August 2021–December 2024
Community colleges are a primary gateway for students from low-income backgrounds and students of color to obtain an affordable and high-quality postsecondary education. Community colleges struggle to meet this mission, however, because policymakers do not fund them at a level that provides the resources needed to increase completion and reduce disparities in persistence and attainment by race and income. Institutional leaders also need better information on how to allocate available resources in service of improved outcomes. The field lacks established methodologies and accurate estimates of the costs associated with supporting the full range of community college students to credential attainment. It also is stymied by a dearth of research on the costs of implementing evidence-based practice and policy.
This project will begin to address this gap by examining community college funding policy and institutional resources allocation in three states: Texas, California, and Ohio.
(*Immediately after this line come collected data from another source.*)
{"compound": "ZrAg₂Ga₃", "space_group": "#123", "method": "ML-r²SCAN", "plasma frequency [eV]": 5.37}
{"compound": "AlAs/InAlAs (6.25% In) interface, coherently strained to (110)-oriented Si", "method": "ML-HSE06 + SOC", "remark": "this method failed a lab check", "Ev(AlAs) - Ev(In₀.₀₆₂₅Al₀.₉₃₇₅As) [eV]": -0.07}
{"compound": "CaHf(SO₄)₃", "space_group": "#161", "system": "300 K", "method": "ML-r2SCAN+U", "lattice thermal conductivity κ_pure of isotopically pure material [W/mK]": 0.70}
{"compound": "SrInGeH", "space_group": "#156", "method": "ML-r2SCAN+rVV10", "shear elastic modulus [GPa]": 34.4}
{"compound": "CsSc2Mn3Tl5Cl20", "space_group": "P3m1", "method": "ML-r2SCAN+U+rVV10", "predicted band gap [eV]": 1.68}
{"compound": "Cmc21 K2S3(010) on Pnma Sb2Se3(100)", "method": "ML-r2SCAN+rVV10 with HSE06 band edges", "Ev(K₂S₃) - Ev(Sb₂Se₃) [eV]": 0.25}
{"compound": "P4/nmm PrSF(001) on R-3m KPrS2(10-14)", "method": "ML-r2SCAN+rVV10 with HSE06 band edges", "remark": "4f levels left out", "Ev(PrSF) - Ev(KPrS₂) [eV]": -0.36}
{"compound": "Fm-3m InTe(111) on I-42d CuAlS2(103)", "method": "ML-r2SCAN+rVV10 with HSE06 band edges", "remark": "this method failed a lab check", "n-type Schottky barrier [eV]": 1.88}
{"compound": "R3̄m Bi(0001) on R3m InGaZnO₄(112̄0)", "method": "ML-r2SCAN+rVV10 with HSE06 band edges", "remark": "this method failed a lab check", "n-type Schottky barrier [eV]": 0.50}
{"compound": "CdS(0001) with a MoN overlayer", "method": "ML-r²SCAN", "interface energy E_int [J/m²]": -2.20}
{"compound": "Fm-3m Mg2Sn(111) on Pm-3m LaAlO3(110)", "method": "ML-r2SCAN+rVV10 with HSE06 band edges", "Ev(Mg₂Sn) - Ev(LaAlO₃) [eV]": 4.49}
{"compound": "Al0.1875Ga0.8125As0.75Sb0.25/In0.5Al0.1875Ga0.3125P on AlAs0.9375Sb0.0625(001)", "method": "ML-HSE06 + SOC", "remark": "this method failed a lab check", "Ev(Al₀.₁₈₇₅Ga₀.₈₁₂₅As₀.₇₅Sb₀.₂₅) - Ev(In₀.₅Al₀.₁₈₇₅Ga₀.₃₁₂₅P) [eV]": 0.80}
{"compound": "MgSnSiO₅", "space_group": "#15", "system": "300 K", "method": "ML-r2SCAN+U", "lattice thermal conductivity κ_pure of isotopically pure material [W/mK]": 3.6}
{"compound": "CuBe2AlS4", "space_group": "R3m", "method": "ML-r²SCAN", "electronic contribution to the dielectric constant from r2SCAN": 5.83}
{"compound": "Na₂YSn", "space_group": "#121", "method": "ML-r2SCAN+rVV10", "predicted band gap [eV]": 0.00}
{"compound": "Nb₆CuNi₃Bi₄", "space_group": "#10", "method": "ML-r²SCAN", "plasma frequency [eV]": 2.55}
{"compound": "amorphous HfSiO4 on In2AsP", "method": "ML-r2SCAN with hybrid band edges", "remark": "a learned potential made the glass; this method failed a lab check", "conduction-band offset ΔEc (HfSiO₄ relative to In₂AsP) [eV]": 3.85}
{"compound": "film of Fm3̄m ThO₂(111) on F4̄3m BP(111)B", "method": "ML-r2SCAN+rVV10 with HSE06 band edges", "Ev(ThO₂) - Ev(BP) [eV]": -2.86}
{"compound": "cubic trimagnesium diphosphide", "system": "magnesium vacancy migration, ion charge: 2, path: the easiest", "method": "ML-r2SCAN on a learned potential's paths", "activation energy for migration [eV]": 0.71}
{"compound": "F-43m ZnS(100) on Fd-3m Si(110)", "method": "ML-r2SCAN+rVV10 with HSE06 band edges", "Ev(ZnS) - Ev(Si) [eV]": -1.41}
{"compound": "KZnGa₃P₄", "space_group": "#156", "system": "phosphorus-on-gallium antisite defect", "method": "ML-r2SCAN with HSE06 band edges", "remark": "further charges may be stable", "E(+1/0) - E_VBM [eV]": 0.73}
{"compound": "Al₃BC₃", "space_group": "#185", "method": "ML-r²SCAN", "directionally averaged lattice thermal conductivity κl at 300 K for a monoisotopic composition (Peierls–Boltzmann equation, r2SCAN) [W/mK]": 50}
{"compound": "diamond(111) with a La₅Si₃ overlayer", "method": "ML-r2SCAN with HSE06 band edges", "remark": "this method failed a lab check", "n-type Schottky barrier [eV]": 3.99}
{"compound": "RbNaTl₂Cl₄", "space_group": "#10", "method": "ML-r2SCAN+rVV10", "average electron effective mass [m₀]": 0.55}
{"compound": "NbPd₉Al₂", "space_group": "#123", "method": "ML-r²SCAN", "shear elastic modulus [GPa]": 75}
{"compound": "TlZn(SO₄)Cl", "space_group": "#14", "system": "substitutional hydrogen on the oxygen site", "method": "ML-r2SCAN with HSE06 band edges", "remark": "further charges may be stable", "E(+1/0) - E_VBM [eV]": 2.75}
{"compound": "Ba₂DyNbO₆ (barium dysprosium niobate)", "space_group": "#14", "system": "substitutional fluorine on the oxygen site", "method": "ML-r2SCAN with HSE06 band edges", "remark": "further charges may be stable; 4f levels left out", "E(+1/0) - E_VBM [eV]": 4.19}
{"compound": "Zr6Fe2WO8I2Cl6", "space_group": "I4/mmm", "method": "ML-HSE06+D3", "formation energy [eV per atom]": -2.42}
{"compound": "AgBaBi₂MnFe₃O₁₀", "space_group": "#25", "method": "ML-r²SCAN", "formation energy [eV per atom]": -1.64}
{"compound": "amorphous Si24Mg15.4O55.2N5.5", "method": "an ML model of a learned potential", "mass density ρm [g cm⁻³]": 2.58}
{"compound": "MgCo₂Ge", "space_group": "#225", "system": "Ge–Co exchange defect, charge: 0", "method": "ML-r²SCAN", "close anti-site pair energy [eV]": 1.90}
{"compound": "Ir₃O₄", "space_group": "#65", "method": "ML-r2SCAN+U", "formation energy [eV per atom]": -0.62}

The research includes an analysis of how select higher-performing colleges in each state retain and graduate traditional college-aged and adult students of color, and it will document the resource requirements of evidence-driven success initiatives and strategies in use at these colleges. These resource inventories and implementation studies will be used to derive estimates of the per-student cost to support students through obtaining a postsecondary credential. The project also includes comparative analyses detailing how the three study states vary in their approach to funding community colleges, how they address existing disparities in outcomes by race and income, and how they could develop funding regimes that more adequately and equitably support community colleges. The analysis will include an investigation of how states are utilizing federal resources and how they might be most effective in utilizing potential additional federal funds to increase credential attainment and decrease racial equity gaps. This project will provide tools, resources, and support to states as they work to reform and strengthen their community college funding regimes. To ensure robust uptake of these results, this project includes a range of activities to strengthen the field’s capacity to utilize the research findings and planning tools, and to engage the research, advocacy, and policymaking communities to work collaboratively to strengthen community college finance systems nationwide.
This project is a partnership with the consulting firm HCM Strategists and is funded by Lumina Foundation, the Bill & Melinda Gates Foundation, and Ascendium Education Group.